Joining the debate on farm loan waivers, Asian Development Bank (ADB) Country Director Kenichi Yokoyama Friday said such write-offs were against economic principles and cannot effectively address the agrarian distress.
Yokoyama also advocated for direct transfer of funds to targeted beneficiaries as it would cut down leakages. On farm loan waiver, he said most of the people are sceptical about it as an economic principle and has moral hazards.
“There is a need to address agriculture sector distress…but economic principle wise, farm loan waiver is not an effective means to address farm distress,” he said.
Earlier this week, RBI Governor Shaktikanta Das said any generalised farm loan waiver adversely impacts the credit culture and the behaviour of borrowers, amid various states announcing waivers. He said loan waiver is related to the fiscal space that a particular state government has.
Farm loans totalling around Rs 1.47 lakh crore were waived off by Madhya Pradesh, Rajasthan and Chhattisgarh after the Congress came to power last month.
In 2017, Uttar Pradesh, Maharashtra and Punjab announced to write off unpaid loans.
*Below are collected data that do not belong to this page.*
Simulation summary

We ran PET-OMat-S (machine-learned potential) on Nb2WCrN4 [Amm2, No. 38] (+2% biaxial strain in the (001) plane) and found that its strain energy is 16.15 meV atom⁻¹ and its average in-plane stress (tensile positive) is 12.22 GPa.

When WN [P63mc, No. 186] (on the lattice of NbN) is calculated with r²SCAN, the density of states within about 0.2 eV of the Fermi energy is 0.802 states/eV per atom and the avg. Fermi velocity vF is 3.054 10⁵ m/s.

We ran GGA-PBE on InGaO3 [Cm] (+3% biaxial strain in the (100) plane, other dimensions held) and found that its average nearest-neighbor distance is 2.011 Å, its shortest Ga–X distance (X in the first shell) is 1.931 Å and its d_max from Ga to its first coordination shell is 2.205 Å.

When In2Ga3AlAs6 [P1, No. 1] (+2.4% biaxial strain in the (001) plane, other dimensions held) is calculated with r²SCAN, the electron effective mass m* is 0.04 mₑ.

When Ba2ZrTiO6 [Fm-3m, No. 225] is calculated with GGA-PBEsol, the wavenumber of the lowest-lying optical phonon at the Brillouin zone centre (negative if imaginary) is 119.2 1/cm, the ε∞ (isotropic average) is 5.698, the n_avg (long-wavelength limit, mean over directions) is 2.387 and the birefringence (ne − no) is 0.000.

When a two-dimensional structure of CoNiO4 is calculated with DFT-LDA, the density of states within about 0.2 eV of the Fermi energy is 0.489 states/eV per atom, the spin polarization around the Fermi energy is -75.49 % and the maximum site-projected spin moment is 0.714 μ_B.

In the lab, SnO2 (Pbcn) shows a band gap of 3.74 eV (film, optical transmission). When α-PbO2-type SnO2 is calculated with optB88-vdW, the theoretical VBM–CBM gap is 1.33 eV.

When V3ZrSe6Te2 [Pm, No. 6] is calculated with PBE+D3(BJ), the mean distance between the vanadium site and the 6 closest atoms is 2.564 Å.

Experimentally, W0.5Mo0.5Se2 (alloy, P63/mmc) has a smallest direct gap of 1.6 eV (80 K, reflectance). We ran HSE06@PBE on ordered W0.5Mo0.5Se2 [P-6m2, No. 187] and found that its theoretical lowest direct band-gap energy E_dir is 1.822 eV.

When Hf2IrAgSn2 [R3m, No. 160] (+1.6% uniaxial strain along [1-100]) is calculated with PET-OMat-S+D3(BJ) (machine-learned potential), the strain energy is 2.380 meV atom⁻¹ and the axial stress under uniaxial loading (tensile positive) is 2.234 GPa.

We ran PET-OMat-S (machine-learned potential) on ordered Cd0.25Zn0.75O [P3m1, No. 156] and found that its mean atomic volume is 13.5 Å³ per atom.

When Pb2GeSe3 [P-3m1, No. 164] is calculated with GGA-PBE, the E_form is -0.43 eV/atom.

We ran PBE0@PBE on HfGeO4 [P-421m] (+2.4% biaxial strain in the (001) plane, other dimensions held) and found that its theoretical VBM–CBM gap is 4.66 eV.

We ran GGA-PBEsol on Sc3YIn2Ga3As9 [P31m, No. 157] and found that its mean atomic volume is 20.7 Å³ per atom.

We ran PET-MAD-S 1.6 (machine-learned potential) on cubic LaAlO3 [Pm-3m] (-0.8% biaxial strain in the (001) plane) and found that its strain energy is 1.664 meV atom⁻¹ and its average in-plane stress (tensile positive) is -3.162 GPa.

We ran GGA-PBEsol on VNbO4 [Cmmm, No. 65] (at 4 GPa) and found that its mean atomic volume is 10.6 Å³ per atom.

When AlBN2 [P3m1, No. 156] (+3% biaxial strain in the (0001) plane) is calculated with GGA-PBEsol, the theoretical VBM–CBM gap is 4.37 eV.

When ordered In0.75Al0.25P [Pm, No. 6] is calculated with PET-OMat-S+D3(BJ) (machine-learned potential), the mean atomic volume is 24.1 Å³ per atom.

When ordered InP0.5As0.5 [P-4m2, No. 115] is calculated with GFN1-xTB (tight binding), the Voigt–Reuss–Hill shear modulus is 18.89 GPa, the VRH Young's modulus is 51.31 GPa, the elastic stiffness constant C11 is 90.81 GPa, the elastic stiffness constant C12 is 39.19 GPa, the elastic stiffness constant C13 is 51.43 GPa and the elastic stiffness constant C33 is 77.12 GPa.

We ran MACE-MPA-0 (machine-learned potential) on CuAl2 [I4/mmm, No. 139] (+2.4% biaxial strain in the (001) plane, other dimensions held) and found that its strain energy is 9.987 meV atom⁻¹ and its average in-plane stress (tensile positive) is 4.310 GPa.

When Zn2SnGeO6 [R3, No. 146] (+0.75% biaxial strain in the (0001) plane) is calculated with MACE-MPA-0 (machine-learned potential), the strain energy is 1.392 meV atom⁻¹ and the average in-plane stress (tensile positive) is 2.659 GPa.

We ran HSE on a two-dimensional structure of ScGe2SbS5 (+1% biaxial strain in its plane) (remark: doubtful) and found that its electron affinity is 5.52 eV.

When TiS3 [P21/m, No. 11] (+1.5% biaxial strain in the (001) plane) is calculated with PBE+D3(BJ), the d_max from Ti to its first coordination shell is 2.641 Å and the ε⊥ (normal to the (001) plane) is -0.640 %.

As measured, Sb (R-3m) has a volume of 29.96 Å³/atom (4 K, diffraction). We ran MS2 on gray antimony (Sb) and found that its mean atomic volume is 29.3 Å³ per atom.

First-principles data

According to r²SCAN, monoclinic SrCuScSe3 [#11] has a nearest neighbours (Cu–Se) of 2.45 Å, a nearest neighbours (Sc–Se) of 2.68 Å and a nearest neighbours (Sr–Se) of 3.11 Å.
According to r²SCAN, Sr3Zn2In9 [Immm] has a nearest neighbours (Zn–In) of 2.84 Å, a nearest neighbours (In–In) of 2.93 Å, a nearest neighbours (Sr–Zn) of 3.38 Å and a nearest neighbours (Sr–In) of 3.47 Å.
At the r²SCAN level, orthorhombic TmNiGa4 [#63] shows a nearest neighbours (Ni–Ga) of 2.32 Å, a nearest neighbours (Ga–Ga) of 2.59 Å and a nearest neighbours (Tm–Ga) of 2.85 Å.
At the r2SCAN+U level, Mn8O10Cl3 [P1] shows a nearest neighbours (Mn–O) of 1.83 Å and a nearest neighbours (Mn–Cl) of 2.56 Å.
According to r²SCAN, orthorhombic Y3RhPt2In2Sn [#38] has a nearest neighbours (Rh–Sn) of 2.69 Å, a nearest neighbours (Rh–In) of 2.76 Å, a nearest neighbours (Pt–Sn) of 2.88 Å and a nearest neighbours (Y–Pt) of 3.00 Å.
According to r²SCAN, orthorhombic ZrPdGa2 [#63] has a nearest neighbours (Ga–Ga) of 2.54 Å, a nearest neighbours (Pd–Ga) of 2.54 Å and a nearest neighbours (Zr–Pd) of 2.85 Å.
According to r2SCAN+U, triclinic Sr3Co2AmO8 [#1] has a nearest neighbours (Co–O) of 1.88 Å, a nearest neighbours (Am–O) of 2.18 Å and a nearest neighbours (Sr–O) of 2.39 Å.
According to r2SCAN+U+rVV10, monoclinic K2AgFeCl6 [#14] has a nearest neighbours (Fe–Cl) of 2.40 Å, a nearest neighbours (Ag–Cl) of 2.67 Å and a nearest neighbours (K–Cl) of 3.10 Å.
According to r²SCAN, monoclinic Zr2(PO4)2(SO4) [#7] has a nearest neighbours (S–O) of 1.46 Å, a nearest neighbours (P–O) of 1.52 Å and a nearest neighbours (Zr–O) of 1.99 Å.
According to r²SCAN, Li3Y2PuS6 [C2/m] has a nearest neighbours (Li–S) of 2.69 Å, a nearest neighbours (Y–S) of 2.74 Å and a nearest neighbours (Pu–S) of 2.78 Å.
At the r2SCAN+U level, rhombohedral NiTi4(PO4)6 [#148] shows a nearest neighbours (P–O) of 1.51 Å, a nearest neighbours (Ti–O) of 1.86 Å and a nearest neighbours (Ni–O) of 2.13 Å.
At the r2SCAN+U+rVV10 level, monoclinic NaVCl4 [#15] shows a nearest neighbours (V–Cl) of 2.32 Å and a nearest neighbours (Na–Cl) of 2.71 Å.
According to r²SCAN, orthorhombic Mg3Co2Ga3 [#62] has a nearest neighbours (Co–Ga) of 2.30 Å and a nearest neighbours (Mg–Ga) of 2.79 Å.
According to r²SCAN, orthorhombic Ti4PdZn3 [#51] has a nearest neighbours (Ti–Zn) of 2.76 Å and a nearest neighbours (Pd–Zn) of 2.77 Å.
At the r2SCAN+rVV10 level, triclinic RbAg3Br6 [#1] shows a nearest neighbours (Ag–Br) of 2.56 Å and a nearest neighbours (Rb–Br) of 3.30 Å.
According to r²SCAN, monoclinic YPtAl [#11] has a nearest neighbours (Pt–Al) of 2.57 Å and a nearest neighbours (Y–Pt) of 2.78 Å.
At the r²SCAN level, monoclinic MnPd3Ga2 [#10] shows a nearest neighbours (Pd–Ga) of 2.57 Å and a nearest neighbours (Mn–Pd) of 2.68 Å.
According to r²SCAN, tetragonal YCuGa6 [#123] has a nearest neighbours (Ga–Ga) of 2.37 Å, a nearest neighbours (Cu–Ga) of 2.52 Å and a nearest neighbours (Y–Ga) of 3.29 Å.
According to r²SCAN, tetragonal La2Au4Zn3Ga [#115] has a nearest neighbours (Au–Zn) of 2.51 Å, a nearest neighbours (Au–Ga) of 2.60 Å and a nearest neighbours (La–Zn) of 3.38 Å.
At the r2SCAN+U level, Cu2V3Sb(PO4)6 [P1] shows a nearest neighbours (P–O) of 1.48 Å, a nearest neighbours (V–O) of 1.88 Å, a nearest neighbours (Sb–O) of 1.93 Å and a nearest neighbours (Cu–O) of 1.94 Å.
According to r²SCAN, orthorhombic VRuSi [#46] has a nearest neighbours (Ru–Si) of 2.36 Å and a nearest neighbours (V–Si) of 2.49 Å.
According to r²SCAN, monoclinic K2GeF8 [#12] has a nearest neighbours (F–F) of 1.42 Å, a nearest neighbours (Ge–F) of 1.80 Å and a nearest neighbours (K–F) of 2.64 Å.
According to r2SCAN+rVV10, InSnAsSe [P3m1] has a nearest neighbours (Sn–As) of 2.64 Å and a nearest neighbours (In–Se) of 2.65 Å.
At the r2SCAN+rVV10 level, monoclinic C17H15CdNO6 [#15] shows a nearest neighbours (H–C) of 1.08 Å, a nearest neighbours (C–O) of 1.26 Å, a nearest neighbours (N–C) of 1.34 Å, a nearest neighbours (C–C) of 1.38 Å and a nearest neighbours (N–Cd) of 2.27 Å.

The country’s largest state waived off farm loans worth Rs 36,400 crore.
Appreciating the fact that India has a platform to provide direct benefit transfer through Aadhaar, Yokoyama said analysis has to be done on how the government can launch universal basic income (UBI) scheme in the most efficient way.
Asked if there was a stress on fiscal deficit, Yokoyama said ADB has no doubt about the government meeting the target.
“I think a clear framework is there and mandate given under the Fiscal Responsibility and Budget Management Act. We don’t have any doubt over it,” he said.
The Centre has budgeted to contain fiscal deficit at 3.3 per cent of the GDP in the current fiscal, lower than 3.5 per cent in 2017-18.
Last month, Finance Minister Arun Jaitley had exuded confidence of meeting the fiscal deficit target of 3.3 per cent for the current fiscal.